Our zone (The Interlagos Zone) kicked off this week with a jejum (a fast) for 40 Days of Miracles. The zone leaders gave each of us a small notepad in which we will write miracles every day this transfer. The fast was a small price to pay for the miracles we are seeing. The day we ended our fast, our first to contacts of the day were a woman who already had a copy of The Book of Mormon and was looking for missionaries to tell her more about it and our second contact of the day was a young adult who doesn´t live in our area but met with missionaries for 6 months, attending church weekly until he got a job on Sundays. However, he wants us to teach his girlfriend, who lives in our area. The third miracle I want to talk about happened Saturday night.
We contacted a really cool guy named Nataniel who is very familiar with the church and missionaries but not very open to being taught. However, he eagerly gave us a referral for a friend of his wife that lived somewhere down the street with a small door but a really big building behind it (most of our referrals are like this… Good luck finding that).
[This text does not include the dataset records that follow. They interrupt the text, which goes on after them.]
At the PET-MAD-S 1.6 (machine-learned potential) level, intermetallic Nb₈V (space group I4/mmm, no. 139) shows a formation energy from the elements of 0.01 eV/atom. At the rVV10 level, C₈H₂Cl₄O₄ (space group C2/m, no. 12) (on the lattice of C8H2Br4O4) (remark: without LO-TO splitting) shows an ω_max(Γ) of 2862 1/cm. At the HSE03 level, intermetallic Sc₄Ag₂ZnAl (space group R3̄m, no. 166) shows an electronic density of states near the Fermi level (within about 0.2 eV) of 0.582 states/eV per atom, a Poisson's ratio (Hill) of 0.309, a speed of sound (longitudinal, polycrystalline) of 5.019 km/s, a transverse sound velocity v_t of the polycrystalline aggregate of 2.637 km/s and a Θ_D (elastic) of 323.9 K. According to revPBE0, strontium lithium sulfide (SrLi₂S₂) (space group I4₁/amd, no. 141) has a theoretical electronic band gap of 4.80 eV. At the HSE06 hybrid DFT level, uranium platinum boride (UPt₄B) (space group P6/mmm, no. 191) shows a total magnetic moment per atom of 0.35 μB per atom. According to HSE06 hybrid DFT, Co3Sn4 (space group R-3m) has an electronic density of states near the Fermi level (within about 0.2 eV) of 0.223 states/eV per atom, a spin polarization near the Fermi level of 18.55 % and a maximum site-projected spin moment of 1.732 Bohr magnetons. According to rev-vdW-DF2, S3 Se3 Ti2 V1 (space group Cm, no. 8) has a density ρ of 4.503 g/cc, an average nearest-neighbor distance of 2.442 Å, a cell length a of 15.37 Å, a b of 3.354 Å, a lattice constant c of 7.232 Å and a ∠(a, c) of the conventional cell of 108.4 deg. According to r2SCAN meta-GGA, Cr1 P2 Se6 (space group R3, no. 146) (remark: doubtful: it includes the strain energy of another functional's geometry) has a formation energy from the elements of -0.28 eV/atom. At the HSE06+D3 level, B1 S1 Se1 (space group P1̄, no. 2) shows a theoretical minimum direct energy gap of 3.155 eV, a Voigt–Reuss–Hill shear modulus of 6.16 GPa, an E_VRH of 15.32 GPa and a Poisson's ratio (Hill) of 0.244. At the HSE06 hybrid DFT level, barium gadolinium iron oxide (BaGdFe₄O₇) (space group I4̄, no. 82) shows a total magnetic moment per atom of 1.85 μB per atom. At the r2SCAN meta-GGA level, gallium bismuthide (space group I4/m, no. 87) shows a V/N of 26.1 Å³/atom. According to HISS+SOC, bcc niobium metal (+1.6% biaxial strain in the (110) plane) has a theoretical electronic band gap of 0.00 eV. Experiment gives unstrained Nb (Im-3m) a band gap of 0 eV (a metal, no gap). At the r2SCAN meta-GGA level, titanium telluride (Ti₅Te₄) (space group I4/m, no. 87) (+0.8% biaxial strain in the (100) plane) shows an electronic density of states near the Fermi level (within about 0.2 eV) of 0.733 states/eV per atom, a ΔE vs. the undeformed cell of 0.463 meV per atom and an average in-plane normal stress (+ tensile, − compressive) of 0.626 GPa. At the DFT (PBEsol) level, Ge1 Mg2 Si1 Sr2 (space group Pmc2₁, no. 26) shows a reflectivity at 589 nm of 57.77 %, an optical constant k at λ = 589 nm of 3.588, a refractive index n (λ = 193 nm) of 0.720 and an optical constant k at λ = 193 nm of 1.728. According to HSE06 hybrid DFT, radium mercury phosphide (RaHg₂P₂) (space group P3̄m1, no. 164) has an electronic density of states near the Fermi level (within about 0.2 eV) of 0.036 states/eV per atom. At the DFT (PBEsol) level, nickel iron selenide (NiFe₂Se₄) (space group C2/m, no. 12) (-1.5% biaxial strain in the (001) plane) shows a theoretical electronic band gap of 0.00 eV. According to DFT (PBEsol), intermetallic ScZr₅ (space group Cm, no. 8) has a formation energy from the elements of -0.02 eV/atom. At the PET-OMat-S (machine-learned potential) level, L10 CoPt (space group P4/mmm, no. 123) (+1% uniaxial strain along [001]) shows a V/N of 13.5 Å³/atom. When unstrained CoPt (P4/mmm) is measured, the volume is 13.34 Å³/atom (diffraction). According to HSE12s, Mn1 Se4 Si1 (space group C2/m, no. 12) (+0.5% biaxial strain in the (100) plane) has a theoretical electronic band gap of 0.00 eV. At the DFT (PBEsol) level, MgBi2O4 (space group C2/m) (at 3 GPa) shows a m_h* (harmonic average over directions) of 0.851 mₑ. According to r2SCAN meta-GGA, As2 B2 In3 Sb3 (space group R3m, no. 160) has a density ρ of 5.572 g/cc, an average nearest-neighbor distance of 2.469 Å, a cell length a of 4.155 Å, a lattice constant c of 52.69 Å and an average B-site bond length (4 nearest neighbors) of 2.414 Å. At the HSE06 hybrid DFT level, Ga5Al2Sb7 (space group I-4m2) (+2.4% uniaxial strain along [001]) shows a V/N of 29.3 Å³/atom. At the MACE-MPA-0 (machine-learned potential) level, Al4 As1 Ga3 P6 (space group R3m, no. 160) (+3.6% biaxial strain in the (0001) plane) shows a ΔE vs. the undeformed cell of 29.80 meV per atom and an average in-plane normal stress (+ tensile, − compressive) of 5.962 GPa. According to vdW-DF2, strontium palladium selenide (SrPdSe) (space group I4₁md, no. 109) (on the lattice of SrPdTe) has a theoretical electronic band gap of 0.00 eV.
Calculated properties

We ran optB88-vdW//rev-vdW-DF2 on the elementary step Mo(PF$_{3}$)$_{2}$* + * → Mo(PF$_{3}$)* + PF$_{3}$* on Mo(110) (remark: this method puts whole depositions too far uphill) and found that its ΔE$_{rxn}$ (species adsorbed separately) is 0.37 eV.
We ran rev-vdW-DF2 on r2SCAN+rVV10 geometries on the reaction Si-CH3 + HF → Si-F + CH4 of one molecule with one Si-CH3 bond in hydrogenated amorphous silicon carbide (SiC:H) with 42% H (modelled as Si40C44H60) (at one 1.85 Å bond picked for a low transition state, with the attacked Si bonded to 4 C, and the leaving C to 3 H and 1 Si at angles of 105°, 111° and 116° to the bond) (remark: the same calculation in r2SCAN+rVV10 missed its lab check on reaction energies; the glass is a bond-switching model) and found that its E$_{products}$ − E$_{reactants}$ (free molecule and empty glass as reactants, byproduct removed to the gas phase) is -1.74 eV.
When the reaction [C2H3O2]* + HfCp2Cl2 → Cl* + [C2H3O2]Hf(C5H5)2Cl* (HfCp2Cl2 = dichlorobis(cyclopentadienyl)hafnium) at a full inhibitor layer of acetic acid (bound by AcOH + OH* → C2H3O2* + H2O; 6.7 per nm²), less one molecule per cell, on a-HfO$_{2}$ (6.7 OH/nm²) (A = 1.19 nm² per cell) is calculated with rev-vdW-DF2//r2SCAN+rVV10 (remark: not checked against measurements; one patch of a glass that a learned potential made), the ΔE, separated reactants → adsorbed products is 0.43 eV.
When the Langmuir–Hinshelwood step SiCl* + H* → HCl* + Si* on Co/Si-terminated CoSi(100) is calculated with r2SCAN+rVV10//rev-vdW-DF2 (remark: not checked against measurements; the slab's lower magnetic state isn't used), the ΔE$_{rxn}$ (species adsorbed separately) is 0.96 eV.
When CH$_{3}$C(CH$_{2}$)OH(a) → CH$_{3}$C(CH)OH(a) + H(a) on the Si-terminated (111) face of CoSi$_{2}$ is calculated with optB88-vdW//rev-vdW-DF2 (remark: not checked against measurements), the ΔE$_{rxn}$ (species adsorbed separately) is -0.16 eV.
We ran ωB97M-V//r2SCAN+rVV10 with a CCSD(T) cluster correction on the reaction O-H* + Si2H6 → O-SiH3* + SiH4 on a-Si$_{2}$N$_{2}$O surface with 1.7 NH$_{2}$ nm⁻², 3.4 OH nm⁻² and 3.4 NH nm⁻² (A = 1.18 nm² per cell) (remark: not checked against measurements; its edge-sharing tetrahedra may be unusually reactive; one patch of a glass that a learned potential made; the slab has a lower form) and found that its ΔE, separated reactants → adsorbed products is -1.41 eV, its E(separated products) − E(separated reactants) is -1.15 eV and its desorption energy E$_{des}$ of the gas-phase product is 0.27 eV.
We ran r2SCAN+rVV10//rev-vdW-DF2 on the elementary step SiHI* → SiH* + I* on the Si-terminated (011) surface of MnP-type RhSi (axes b < a < c) (remark: not checked against measurements) and found that its ΔE$_{rxn}$ (species adsorbed separately) is 0.06 eV.
When the step in which adsorbed CH$_{3}$C(CH)O and adsorbed O react to give adsorbed CH$_{3}$C(C)O and adsorbed OH on Co(0001) is calculated with optB88-vdW//rev-vdW-DF2 (remark: not checked against measurements), the ΔE$_{rxn}$ (species adsorbed separately) is 0.44 eV.
When the reaction [C4H9O3P]H* + MoOCl4 → [C4H9O3P]MoOCl3* + HCl at a full inhibitor layer of butylphosphonic acid (bound by BuPO3H2 + OH* → PC4H10O3* + H2O; 5.4 per nm²) on a-Al$_{2}$O$_{3}$ (7.2 OH/nm²) (A = 1.11 nm² per cell) is calculated with HSE06-D3(BJ)//r2SCAN+rVV10 (remark: not checked against measurements; a chelated product may be lower; one patch of a glass that a learned potential made; other bonds change too; the reference layer relaxed to a lower form; the slab has a lower form), the E(separated products) − E(separated reactants) is 1.00 eV.
We ran RPBE//r2SCAN+rVV10 on the reaction SiH2Cl* → SiH2* + Cl* (decomposition of an adsorbed fragment; the group's Cl moves to a surface Si atom that is three or more bonds from its site, and its Si atom bonds to a surface Ge atom that is two bonds from its site) at the two atoms of one dimer (Si-SiH2Cl and Si-Cl) on otherwise adsorbate-free Si$_{0.5}$Ge$_{0.5}$(001) 2×1 surface, epitaxially strained to Si (−2.0%) (A = 2.36 nm² per surface cell) (remark: not checked against measurements; a state with two lone dangling bonds may have a lower, spin-polarized form; one random arrangement of the alloy; the reference surface relaxed to a lower form) and found that its energy of reaction is 0.22 eV.
When the reaction O-H* + HfCp(NMe2)3 → O-Hf(C5H5)(NMe2)2* + HNMe2 (HfCp(NMe2)3 = (cyclopentadienyl)tris(dimethylamido)hafnium) on a-Ta$_{2}$O$_{5}$ (4.7 OH/nm²) (A = 1.27 nm² per cell) is calculated with rev-vdW-DF2//r2SCAN+rVV10 (remark: not checked against measurements; one patch of a glass that a learned potential made; the slab has a lower form), the ΔE, separated reactants → adsorbed products is -2.45 eV, the E(separated products) − E(separated reactants) is -1.63 eV, the reaction energy between isolated reactants and isolated products, surface annealed is -1.71 eV and the desorption energy E$_{des}$ of the gas-phase product is 0.82 eV.
We ran r2SCAN+rVV10//rev-vdW-DF2 on the transfer of one bromine atom from adsorbed Mo(NH)Br$_{4}$ to the Mo/N-terminated β-Mo$_{2}$N(001) surface to leave adsorbed Mo(NH)Br$_{3}$ (remark: this method puts whole depositions too far uphill; the program warned about an electronic state) and found that its ΔE$_{rxn}$ (species adsorbed separately) is -0.94 eV.
We ran HSE06-D3(BJ)//r2SCAN+rVV10 on the reaction In(CH3)3(g) + H* → In(CH3)2* + CH4(g) (exchange with a surface group; the molecule's C atom bonds to the surface group's H atom, and the rest of the molecule stays on the surface) at a surface Al atom on AlN (0001) face covered with adsorbed hydrogen (H on 3 of every 4 surface atoms, 1.00 nm² slab cell) (remark: not checked against measurements; other bonds change too) and found that its E(separated products) − E(separated reactants) is -3.37 eV.
When the decomposition SiClF$_{2}$* → SiF$_{2}$* + Cl* over Ni-terminated δ-Ni$_{2}$Si(100), indexed with b < a < c is calculated with r2SCAN+rVV10//rev-vdW-DF2 (remark: not checked against measurements), the ΔE$_{rxn}$ (species adsorbed separately) is 0.05 eV.
We ran rev-vdW-DF2 on the reaction Ru(C2H5)(CO)* → Ru(C2H5)* + CO* on Ru(10-11) (remark: this method puts whole depositions too far uphill) and found that its ΔE$_{rxn}$ (species adsorbed separately) is -0.28 eV.
When the reaction Si-C + H2O → Si-OH + H-C of one molecule with one Si-C bond in a-SiOCN containing 11 at.% H (Si$_{40}$O$_{40}$N$_{18}$C$_{10}$H$_{14}$ cell) (lowest of all such bonds tested) is calculated with PBE0-D3(BJ) on r2SCAN+rVV10 geometries (remark: the same calculation in r2SCAN+rVV10 missed its lab check on reaction energies; the glass is a bond-switching model), the ΔE$_{r}$ with respect to the isolated gas molecule and the empty glass host (exothermic if < 0) is -3.19 eV.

However, Elder Mesquita and I stopped in front of a door that didn´t match the description at all. We both had a feeling we should try the door anyway. We did and commenced a contact with a girl named Shirley. She had 16 years and told us about how she frequented another church in Brasil her whole life, but stopped not long ago because she felt spiritually distanced from that church. She told us she was having a lot of difficulties in her life and felt like she needed to look for something more (at this point I was probably smiling like an idiot because I was so excited to talk to her). We bore testimony of the Restoration of the Gospel of Jesus Christ and in duration of our discussion, she began weeping. I was able to speak without any difficulties (and with all the correct verb conjugations, a miracle in itself) in portuguese, but the spirit was so strong that I could barely speak. I felt like my heart would burst out of my throat and the Christlike love Elder Mesquita and I felt for her. Literally probably the most spiritual experience I have had on my mission, among many many others. It is one of the experiences that I will write here and probably not share very many other times in my life because words cannot describe the experience adequately.
Mom, in my mission we joke about us receiving ipads here because the day that happens in Brasil every missionary will be mugged. I am content to remain technology-free for another year.
I have only two minutes left, but I love everyone! Fique firme!